» EXERCISE BRIEF: According to the article on op-amp stability, what three problems might come from adding a shunt capacitance to the ground in an op-amp's feedback loop?

» EXCERPT TO READ:
· · · ·
Deep dive: the (in)stability of op-amps

A closer look at op-amp feedback loops and the stability criteria for circuits that use them.

This article assumes some familiarity with signal amplification and the knowledge of basic op-amp circuits. If you need a refresher, start here.

In a recent write-up on photodiodes, I mentioned that adding a shunt capacitance to the ground in an op-amp’s feedback loop can spell trouble: it might cause ringing, sustained oscillations, or excessive gain.

At the time, I didn’t really explain is why. It’s easy to offer a hand-wavy answer, but the mechanics of amplifier feedback loops are worth a closer look. Alas, in most other articles, the underlying theory is usually presented in cryptic ways. You’re either getting sucked into the discussion of zeroes and poles of complex-number transfer functions, or into obtuse jargon along the lines of this snippet from Analog Devices:

"The amplifier’s stability in a circuit is determined by the noise gain, not the signal gain."
· · · ·
» INFORMATION GIVEN:
crystal & space group & case & method & result \\
\hline
orthorhombic Co$_{3}$NiSi$_{8}$ & No. 65 & (001) biaxial strain, ε = -1.5% & DFT-PBEsol & calculated electronic band gap 0.00 eV \\
InGa2AlO6 & Cm & -3% uniaxial strain along [100] & DFT (LDA) & electron band mass 0.24 m_e \\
Calculated properties

## SrCu2GeS2Se2 (C2)
PET-OMat-S (machine-learned potential) results
remark: without LO-TO splitting
top zone-centre optical mode: 371 cm⁻¹

## Rb3NbSeTe3 (R3m), (0001)-plane biaxial strain: +2.4%
DFT-LDA results
strain energy: 2.847 meV per atom
average in-plane normal stress (+ tensile, − compressive): 0.553 GPa

## NaGdSe2 (R-3m), -2.4% biaxial strain in the (0001) plane
r2SCAN meta-GGA results
volume: 25.3 Å³/atom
· · · ·
» EXERCISE ANSWER: Ringing, sustained oscillations, or excessive gain.